Right from my art school days, I always wanted to be a famous painter making tons of money, listed in famous galleries, adulation from the connoisseurs (specially the opposite sex:)), lots of patrons and to be in the news for the general masses. Basically flamboyance. Who wouldn’t want that? be it any profession, isn’t it?
Reality: I ended up in a regular job as a Graphic Designer and eventually turned myself into a trained User Experience Designer/Product Designer for software applications! I have been doing that for almost 15+ years now.
While at the job, I still tried painting, hosted a few exhibitions here and there, invested good amount of money to be part of shows etc., The fuel for all of this splurge was supplied from my job (obvious) with no foreseeable monetary returns except for few appreciations from close friends, colleagues and relatives since they got excited by a few good looking pictures on the internet, mentions in the papers:)

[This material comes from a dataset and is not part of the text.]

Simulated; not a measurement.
{"formula": "Bi(HSeO3)(SeO3)", "space_group": "Cc", "property": "point defect", "of": {"defect": "C on O's site", "site": ["O", "4a", 0.5592, 0.5278, 0.789]}, "method": {"name": "r²SCAN+rVV10 supercell at one k-point, searched from several starting structures in PBEsol, corrected for its size, and set against HSE06's band edges", "program": "VASP 6.6.1, with our DFT code for the band edges and the permittivity, and pydefect 0.10.1 for the correction", "known_error": "Twenty-four acceptors' levels were 0.26 eV from measured ones on average, and mostly too deep; formation energies were 0.5 eV off for Schottky and Frenkel pairs, nearly all in halides, and a like calculation of neutral oxygen vacancies was 0.8 eV off."}, "notes": ["The remaining notes are on the crystal's structure and ground state.", "Without spin–orbit coupling, a wide gap in r²SCAN+rVV10 of an oxide of Bi is typically within about 10% of the measured edge of absorption.", "With spin–orbit coupling a gap in r²SCAN+rVV10 is usually too narrow, so it needn't be nearer the real one than the gap without."], "caution": "Some of these results are doubtful; see the notes after them.", "values": {"stable_charges": null, "transition_levels": null, "formation_energy_with_fermi_level_at_valence_band_top_eV": null, "formation_energy_with_fermi_level_in_mid_gap_eV": null}, "structure": {"cell": {"a": 5.483, "b": 7.547, "c": 13.939, "beta": 89.24}, "sites": [["Bi", "4a", 0, 0.1936, 0], ["H", "4a", -0.0843, 0.1082, 0.7994], ["Se", "4a", 0.456, 0.0667, 0.1404], ["Se", "4a", 0.478, 0.3081, 0.822], ["O", "4a", 0.2599, 0.2468, 0.3576], ["O", "4a", 0.2215, 0.3257, 0.6235], ["O", "4a", 0.3267, 0.3543, 0.9256], ["O", "4a", 0.2435, 0.2313, 0.1299], ["O", "4a", 0.4093, -0.0261, 0.0276], ["O", "4a", 0.5592, 0.5278, 0.789]], "relaxed_in": "r²SCAN+rVV10", "starting_structure": "a calculated one from the Materials Project"}, "ground_state": {"method": "r²SCAN+rVV10", "program": "our DFT code", "energy_above_hull_meV_per_atom": 27, "magnetic_order": "none"}, "notes_on_the_results": {"notes": ["Charges from +4 to −2 were calculated, in a supercell of 120 atoms whose images lie 11.0 Å apart. There, at one k-point, VASP relaxed 24 defect structures with PBEsol, and then, with r²SCAN+rVV10, the best at each charge that the defect held. A relaxation stops, often at its first step in the second functional, once it is predicted to gain under 4 meV more in the first or 8 meV in the second, and that gain is counted. One that runs out of steps may have up to 50 meV left. The size correction (after Kumagai and Oba) uses a static permittivity of 8.6 to 18.9 by axis. Of three sites it is on the one that is lowest at a charge of −2, by 0.30 and 1.31 eV in PBEsol. Its other charges were started only there, and on another site its levels may differ. Of the six sites that O has, only three were calculated.", "The band edges are HSE06's, by our DFT code, 4.9 eV apart. Aligned by the mean electrostatic potential, HSE06's valence-band top lies 0.50 eV below r²SCAN+rVV10's, and its conduction-band bottom 0.38 eV above r²SCAN+rVV10's, whose gap is 4.00 eV with the supercell's settings. These values leave out spin–orbit coupling, which narrows the ground state's gap by 0.75 eV. Unless it is said below, a deep level stays put while those edges move, so its depth changes by that edge's shift.", "The defect's levels aren't settled, since at a charge of +4 a run didn't finish or didn't settle.", "The study goes on without counting those runs of the defect, so none of the numbers below is settled. As the Fermi level rises through the gap, the defect's charge goes from +4 to +3, then +2, then +1, then 0, then −1, then −2. (+4/+3) lies 1.01 eV above the valence-band top and 3.87 eV below the conduction-band bottom. (+3/+2) lies 1.19 eV above the valence-band top and 3.69 eV below the conduction-band bottom. (+2/+1) lies 1.89 eV above the valence-band top and 2.99 eV below the conduction-band bottom. (+1/0) lies 1.92 eV above the valence-band top and 2.96 eV below the conduction-band bottom. (0/−1) lies 2.57 eV above the valence-band top and 2.31 eV below the conduction-band bottom. (−1/−2) lies 2.59 eV above the valence-band top and 2.29 eV below the conduction-band bottom.", "At a charge of −2, it has 1 H at 1.09 Å and 1 O at 1.24 Å, where O had 1 H at 1.00 Å, and lies 0.7 Å off the site, and one H atom has moved 1.6 Å off its site. At a charge of −1, with one unpaired electron and 83% of the atoms' spin on one Se and one O, it has 1 H at 1.09 Å and 1 O at 1.25 Å, where O had 1 H at 1.00 Å, and lies 0.8 Å off the site, and 2 H atoms have moved 1.4 to 1.8 Å off their sites. At a charge of 0, it has 1 H at 1.10 Å and 1 O at 1.21 Å, where O had 1 H at 1.00 Å, and lies 0.6 Å off the site, and one H atom has moved 1.8 Å off its site. At a charge of +1, with one unpaired electron and 84% of the atoms' spin on one Se and one O, it has 1 H at 1.09 Å and 1 O at 1.20 Å, where O had 1 H at 1.00 Å, and lies 0.6 Å off the site, and one H atom has moved 1.7 Å off its site. At a charge of +2, it has 1 H at 1.10 Å and 1 O at 1.21 Å, where O had 1 H at 1.00 Å, and lies 0.7 Å off the site, and one H atom has moved 1.7 Å off its site.", "Formation energy, not settled: 4.63 eV with the Fermi level in mid-gap (−1.37 eV at the valence-band top and 0.03 eV at the conduction-band bottom), under the conditions of growth that favour the defect most, with chemical potentials, counted from the elements at 0 K, of −1.84 eV for C and −1.15 eV for O, in equilibrium with elemental Se, solid Bi₂(SeO₃)₃ from the Materials Project, solid CO₂ from the Materials Project and solid Bi(HSeO₃)(SeO₃)·2H₂O (structure by analogy). Where the energy is below zero, the defect would form until it had moved the Fermi level. These energies put the crystal 27 meV per atom above its competing phases, which is within the functional's error, so the chemical potentials are those at which those phases coexist.", "At a charge of −1 the defect can capture a hole from the valence-band top, which frees 2.57 eV. Its luminescence isn't settled, since its levels aren't, so these numbers are only for information. The atoms then rearrange, by 21.6 amu^½ Å in mass-weighted distance, and give 1.87 eV to phonons, so the emission peaks at 0.69 eV. Of that relaxation, 0.24 eV is the correction for the cell's size, mostly for the ions' polarisation beyond it. The motion and its forces are only those within the cell. An atom moves by 1.5 Å or more, so that distance is too long if a like site lies nearer. By the forces that set off that motion, the phonons' mean energy is 36 meV, and so the Huang–Rhys factor is 52. That makes the band 0.61 eV wide at half its height in the cold, and 0.79 eV at 300 K. The two states' parabolas cross 0.06 eV up, which is the classical barrier to capture without light. Any error in HSE06's gap passes into these energies.", "At a charge of +4 at least one starting structure didn't settle, or rearranged the whole cell, and is left out.", "No charge more positive than +4 was calculated, though it may reach one, so a level may be missing, and the formation energy too high. Only the nearest neighbours are listed, so longer bonds may be left out.", "The remaining notes are on the crystal's structure and ground state.", "The crystal's relaxation moved far from the starting structure."]}, "run_times": {"this_property": ["Our DFT code, r²SCAN single point (20 atoms, 30 k-points): 12 s on 4 vCPUs (Intel Xeon).", "Our DFT code, r²SCAN single point (20 atoms, 144 k-points): 11 s on 16 vCPUs (Intel Xeon).", "Our DFT code, r²SCAN single point with band energies, 2 runs (20 atoms, 30 k-points): 17 s (bands at 45 k-points) and 68 s (bands at 79 k-points) on 16 vCPUs (Intel Xeon).", "Our DFT code, r²SCAN single point with band energies, 2 runs (20 atoms): 22 s (30 k-points, bands at 15 k-points) and 26 s (72 k-points, bands at 4 k-points) on 4 vCPUs (Intel Xeon).", "Our DFT code, HSE06 single point with band energies (20 atoms, 30 k-points, bands at 4 k-points): 14 min on 16 vCPUs (Intel Xeon).", "Our DFT code, r²SCAN DFPT Γ-point phonons, permittivity and Born charges with their ground state (20 atoms, 30 k-points, 144-point k-mesh for the field's response in a reduced basis): 16 min on 16 vCPUs (Intel Xeon).", "pydefect, finite-size charge corrections, 27 runs: 2 to 5 s each on 4 vCPUs (Intel Xeon), summing to 83 s.", "Its runs, timed or not, include those on the perfect crystal, and any on an element, but not those behind its hull of competing phases."]}}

0.0147], ["N", 0.6671, 0.1716, 0.0132], ["N", 0.8347, 0.5057, 0.0139], ["N", 0.0056, 0.8388, 0.0139], ["N", 0.9973, 0.3344, 0.015], ["Ga", 0.1673, 0.6678, 0.056], ["Ga", 0.3338, 0.0007, 0.0564], ["Ga", 0.1675, 0.1667, 0.0564], ["Ga", 0.3329, 0.5003, 0.0566], ["Ga", 0.4987, 0.8332, 0.0563], ["Ga", 0.4996, 0.3337, 0.0566], ["Ga", 0.6667, 0.6671, 0.0566], ["Ga", 0.8335, 0.0004, 0.0568], ["Ga", 0.6665, 0.1671, 0.0563], ["Ga", 0.8337, 0.5008, 0.0566], ["Ga", 0.0018, 0.8345, 0.0564], ["Ga", 0.9993, 0.3333, 0.057], ["N", 0.0, 0.5, 0.0706], ["N", 0.1667, 0.8333, 0.0706], ["N", 0.0, 0.0, 0.0706], ["N", 0.1667, 0.3333, 0.0706], ["N", 0.3333, 0.6667, 0.0706], ["N", 0.3333, 0.1667, 0.0706], ["N", 0.5, 0.5, 0.0706], ["N", 0.6667, 0.8333, 0.0706], ["N", 0.5, 0.0, 0.0706], ["N", 0.6667, 0.3333, 0.0706], ["N", 0.8333, 0.6667, 0.0706], ["N", 0.8333, 0.1667, 0.0706], ["Ga", 0.0, 0.5, 0.1133], ["Ga", 0.1667, 0.8333, 0.1133], ["Ga", 0.0, 0.0, 0.1133], ["Ga", 0.1667, 0.3333, 0.1133], ["Ga", 0.3333, 0.6667, 0.1133], ["Ga", 0.3333, 0.1667, 0.1133], ["Ga", 0.5, 0.5, 0.1133], ["Ga", 0.6667, 0.8333, 0.1133], ["Ga", 0.5, 0.0, 0.1133], ["Ga", 0.6667, 0.3333, 0.1133], ["Ga", 0.8333, 0.6667, 0.1133], ["Ga", 0.8333, 0.1667, 0.1133], ["N", 0.1667, 0.6667, 0.1273], ["N", 0.3333, 1.0, 0.1273], ["N", 0.1667, 0.1667, 0.1273], ["N", 0.3333, 0.5, 0.1273], ["N", 0.5, 0.8333, 0.1273], ["N", 0.5, 0.3333, 0.1273], ["N", 0.6667, 0.6667, 0.1273], ["N", 0.8333, 1.0, 0.1273], ["N", 0.6667, 0.1667, 0.1273], ["N", 0.8333, 0.5, 0.1273], ["N", 0.0, 0.8333, 0.1273], ["N", 1.0, 0.3333, 0.1273], ["Ga", 0.1667, 0.6667, 0.17], ["Ga", 0.3333, 1.0, 0.17], ["Ga", 0.1667, 0.1667, 0.17], ["Ga", 0.3333, 0.5, 0.17], ["Ga", 0.5, 0.8333, 0.17], ["Ga", 0.5, 0.3333, 0.17], ["Ga", 0.6667, 0.6667, 0.17], ["Ga", 0.8333, 1.0, 0.17], ["Ga", 0.6667, 0.1667, 0.17], ["Ga", 0.8333, 0.5, 0.17], ["Ga", 0.0, 0.8333, 0.17], ["Ga", 1.0, 0.3333, 0.17], ["N", 0.0, 0.5, 0.1839], ["N", 0.1667, 0.8333, 0.1839], ["N", 0.0, 0.0, 0.1839], ["N", 0.1667, 0.3333, 0.1839], ["N", 0.3333, 0.6667, 0.1839], ["N", 0.3333, 0.1667, 0.1839], ["N", 0.5, 0.5, 0.1839], ["N", 0.6667, 0.8333, 0.1839], ["N", 0.5, 0.0, 0.1839], ["N", 0.6667, 0.3333, 0.1839], ["N", 0.8333, 0.6667, 0.1839], ["N", 0.8333, 0.1667, 0.1839], ["Ga", 0.0, 0.5,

If I were to be consistent, then the following had to be taken care of:
- The fuel tank was supposed to be kept filled for many years to come
- Continue the regular job efficiently, deal with stressful daily grind and pay all the bills, monthly loan installments etc., (to lead a perceivable decent lifestyle)
- Persistent efforts to keep the creative juices flowing and make new series of works
- Do happy, nature, spiritual or abstract neutral paintings (This was the most important. My paintings are serious, dark and grim in terms of the subject matter. It doesn’t sit well in happy living rooms, bedroom walls or hotel/corporate lounges and lobbies. Nobody wants to own or buy my work and the market is filled with happy, neutral pictures)

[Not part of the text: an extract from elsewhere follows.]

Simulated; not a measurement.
{"subject": "A step of wet etching: the Sb–O bond of Sb(OH)₂–OSb(OH)₂, attacked in water by water, with 3 further water molecules", "context": "The cluster is a free molecule that stands for one site of the native oxide of a III–V compound of Sb, with no lattice to hold it. The etchant is met in rinses and every aqueous bath. Clusters and etchants are crossed systematically, so this needn't be a workable etch, and one step's rate isn't a film's etch rate.", "cluster_smiles": "[OH][Sb]([OH])[O:2][Sb:1]([OH])[OH]", "etchant_smiles": "[OH2:3]", "numbered_atoms": "1 is the centre, 2 leaves it, and 3 or an atom like it attacks. Protons on N, O, S and halogens are free to move, so the names are of the starting forms.", "total_charge": 0, "method": {"search": "A learned potential (OrbMol-v2), with a correction for the solvent that we fitted to DFT, searched at random for the complexes, intermediates and saddles, with protons passing directly or by way of the other molecules. It kept only paths on which the named etchant breaks the named bond, though a water may bind the centre too, and which leave the cluster's other bonds whole. So an attack by another of the molecules, on another bond or on a capping group may be faster. Most of that search ran on a quicker network that we taught to copy the potential, which then refined the lowest. All structures are closed shells, so no path by way of radicals, or of the solid's own electrons and holes, was searched.", "structures_and_vibrations": "B3LYP-D4 in PySCF, in a C-PCM continuum of water with SMD's radii (but at least 2 Å for metals), then converged the lowest candidates, followed each saddle downhill to both its ends by relaxations in short steps, and gave the vibrations, by differences of its forces. Its basis is def2-SVP on H to F, and def2-TZVP on heavier atoms without the main groups' f functions,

- Logistical nightmare of maintaining the paintings (I had no studio except for a bedroom that was part of rented house. I kept moving too)
- Travelling, packing paintings to different locations and galleries by road, air, rail etc., (The most heart breaking when they return damaged)
- Promoting myself and my works consistently on the internet (almost every day)
- Get good with socializing, appeasing, ass licking, bragging etc., (I never could and can)
- Support from fellow artists, senior artists or the reputed ones (Nothing at all. At least a like on Facebook, a heart on Instagram or even comment “this is crap” would help)
- Deal with ubiquitous fake curators, organizers and gallerias (This is the most sad part and the state sponsored ones are the worst)
- Deal with home front and personal life challenges (Who doesn’t!)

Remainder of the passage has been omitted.